Ackerman tied the recent protests to mass demonstrations that swept Mexico after the disappearance of 43 teaching students in 2014, which became one of the highest-profile human rights cases in the country's history.
Ackerman pointed to a handful of state governors and ex-governors who have gone on the run suspected of having pocketed millions by money laundering, graft and links to the criminal gangs, all examples of the rampant official corruption that has also angered the population.
"The general impression is not an impression — it is the reality of impunity," he said.
Trump's words are not abstract threats for the United States' southern neighbor.
Between 1965 and 2015, some 16 million Mexicans migrated to the U.S., according to Pew — one of the great movements of people in the last century.
And of the 11.1 million unauthorized migrants in the U.S. in 2014, more than half were Mexican, Pew reports.
Millions of Mexicans have relatives in the U.S. — or have spent time there themselves — so Trump’s words alarm many.
Some are also conscious the country lost much of its territory to the U.S. in the mid-19th century, and Trump's perceived bullying taps into deep-seated fears that America is still trying to push around its southern neighbor.
More recently, Trump pressured a number of companies to halt expansion plans in Mexico.
On Jan. 3, Ford announced it was scrapping plans to build a new $1.6 billion assembly plant in Mexico.

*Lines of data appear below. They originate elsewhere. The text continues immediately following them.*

## GaInO<sub>3</sub> (gallium indium oxide) (R3)
PBEsol results
average volume per atom: 11.6 Å3/atom
experimental value: GaInO3 (P63/mmc): volume = 11.42 Å³/atom (diffraction)

## CoIr<sub>2</sub>NiSi<sub>4</sub> (cobalt iridium nickel silicide) (Pm), -1.5% (001) biaxial strain
PBE results
average volume per atom: 13.2 Å3/atom

## TaSbS<sub>5</sub> (I4mm), pressurized to 20 GPa
PBEsol results
average volume per atom: 20.1 Å3/atom

## rhombohedral BiAlO<sub>3</sub> (R3c)
r²SCAN results
average volume per atom: 11.0 Å3/atom

## AlNbC<sub>2</sub> (aluminum niobium carbide) (P6<sub>3</sub>mc)
r²SCAN results
average volume per atom: 13.2 Å3/atom

## Li<sub>2</sub>PtPdZn<sub>4</sub> intermetallic (R-3m), under uniaxial strain of -2% in the [11-20] direction
PBEsol results
average volume per atom: 13.3 Å3/atom

## Sn3Ge2C (P3m1), -3.6% biaxial strain in the (0001) plane
optB88-vdW results
average volume per atom: 23.1 Å3/atom

## Ruddlesden–Popper Sr<sub>3</sub>Ti<sub>2</sub>O<sub>7</sub>, +2% (001) biaxial strain
AM05 results
average volume per atom: 13.2 Å3/atom
experimental value: unstrained Sr3Ti2O7 (I4/mmm): volume = 12.92 Å³/atom (diffraction)

## CoNiAl intermetallic (I4mm), under uniaxial strain of +3% in the [110] direction
PBE results
average volume per atom: 11.8 Å3/atom

## PtNiGe (platinum nickel germanide) (Pmn2<sub>1</sub>)
PET-OMat-S (machine-learned potential) results
average volume per atom: 14.4 Å3/atom

## Ga<sub>3</sub>PSb<sub>2</sub> (Imm2), -3.6% (010) biaxial strain
r²SCAN results
average volume per atom: 24.4 Å3/atom

## RuCoIrPtSi<sub>8</sub> (Pmm2), -2.4% (001) biaxial strain
PBE results
average volume per atom: 14.7 Å3/atom

## ordered Si<sub>0.875</sub>Ge<sub>0.125</sub> (P-43m), -1.2% (001) biaxial strain
PBEsol results
average volume per atom: 20.1 Å3/atom

## ordered SnS<sub>0.25</sub>Se<sub>0.25</sub>Te<sub>0.5</sub> (Pm), +0.8% (001) biaxial strain
MACE-MPA-0 (machine-learned potential) results
remark: doubtful: it relaxed to a cell whose proportions differ from the given one's by over 8%
average volume per atom: 31.2 Å3/atom

## Zn<sub>3</sub>TeO<sub>6</sub> (R3), -3.6% (0001) biaxial strain
PBEsol results
average volume per atom: 10.4 Å3/atom
experimental value: unstrained Zn3TeO6 (C2/c): volume = 11.32 Å³/atom (293 K, diffraction)

## Ti<sub>5</sub>CN<sub>4</sub> (I4/m), +1.6% (001) biaxial strain
PBEsol results
average volume per atom: 9.6 Å3/atom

Computed values

Crystal; Space group; Case; Theory; Remark; Result; experimental value
VNi; Pnma; Nb substituting for V (10-fold site), 1 in 16; DFT-r2SCAN; -; density of states within about 0.4 eV of the Fermi level 0.959 states/eV per atom; -
Zr3InC; Pm-3m; neutral vacancy on the indium sublattice, 40-atom host supercell; DFT (LDA); -; density of states within about 0.4 eV of the Fermi level 0.639 states/eV per atom; -
MgAg2Ga5; Pbam; -; DFT-HSE06; -; density of states within about 0.4 eV of the Fermi level 0.291 states/eV per atom; -
CrNiP; P-62m; sulfur-on-phosphorus substitution (9-fold site), on 1 of 9 sublattice sites; DFT-HSE06; -; "density of states within about 0.4 eV of the Fermi level 0.125 states/eV per atom; spin polarisation near the Fermi level 70.48 %; net spin moment of the cell 28.21 μB; largest spin moment on one atom 3.358 μB"; -
HfZr3Ti2Ni2; I4mm; -; optB88-vdW; -; density of states within about 0.4 eV of the Fermi level 1.080 states/eV per atom; -
Ta2V3Mo; R-3m; Zr substituting for V, 1 in 12; DFT-r2SCAN; doubtful: the average over energy may be far from the value at the Fermi level itself, and can even change the other way; density of states within about 0.4 eV of the Fermi level 0.765 states/eV per atom; -
FePbO3; R-3; -; rev-vdW-DF2; -; "density of states within about 0.4 eV of the Fermi level 0.555 states/eV per atom; spin polarisation near the Fermi level -94.87 %; largest spin moment on one atom 1.664 μB"; FePbO3 (charge-ordered orthorhombic perovskite superstructure, Cmcm): ordered moment 3.8 μB (for Fe, 2 K, neutron powder diffraction)
HfTaSe2Te2; Cm; chromium-on-tantalum substitution, 16.7% Cr-doped; r²SCAN+rVV10; -; "density of states within about 0.4 eV of the Fermi level 0.382 states/eV per atom; spin polarisation near the Fermi level -0.86 %; net spin moment of the cell 2.814 μB; largest spin moment on one atom 3.050 μB"; -
GeSi3C3Sn; P1; arsenic-on-carbon substitution (site 6 of 6), on 1 of 12 sublattice sites; DFT-PBEsol; -; density of states within about 0.4 eV of the Fermi level 0.188 states/eV per atom; -
La2Rh4Ga3Al; P-4m2; neutral vacancy on the rhodium sublattice (site 3 of 3), 30-atom host supercell; DFT-PBEsol; -; density of states within about 0.4 eV of the Fermi level 0.578 states/eV per atom; -
Ni3Au2Zn3; P-4m2; lithium-on-gold substitution (next to 4 Ni and 8 Zn), 25% Li-doped; WC; doubtful: the k-mesh, or the interpolation on it, may be too coarse; density of states within about 0.4 eV of the Fermi level 0.542 states/eV per atom; -
rock-salt InAs; -; lead-on-indium substitution, on 1 of 16 sublattice sites; sX-LDA; -; density of states within about 0.4 eV of the Fermi level 0.489 states/eV per atom; -
HfTi4C5; I4/m; Ta substituting for Ti, 1 in 12; DFT-HSE06; -; density of states within about 0.4 eV of the Fermi level 0.118 states/eV per atom; -
V3B2; P4/mbm; lithium-on-vanadium substitution (12-fold site), on 1 of 18 sublattice sites; HISS; -; density of states within about 0.4 eV of the Fermi level 0.262 states/eV per atom; -
Ir4Cu; I4/m; Ag substituting for Ir, 25% Ag; PBEsol+SOC; -; density of states within about 0.4 eV of the Fermi level 1.004 states/eV per atom; -
HfTaSSe3; P3m1; -; r²SCAN+D3(BJ); -; density of states within about 0.4 eV of the Fermi level 0.346 states/eV per atom; -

While the move was hailed as a victory for the president-elect, the move did not reverse the central decision the car maker made in April.
Still, Trump’s apparent ability to convince companies to change course has spooked financial markets, with the peso hitting historic lows against the dollar.
On Monday, new data showed that December's annual inflation rose at the fastest pace in two years, promising further pain for the average Mexican.
And to make matters worse for so many, the government does not appear to be standing up to Trump — on the contrary, according to columnist Arturo Balderas.
“Until now, our government has not had a clear and timely response to [Trump’s proposed] draconian tariffs ... to defend the access of cars made in Mexico to the American market,” he wote in a column in La Jornada newspaper.
If a strong response is not being prepared, he warned, a "turbulent January could last much longer than a month."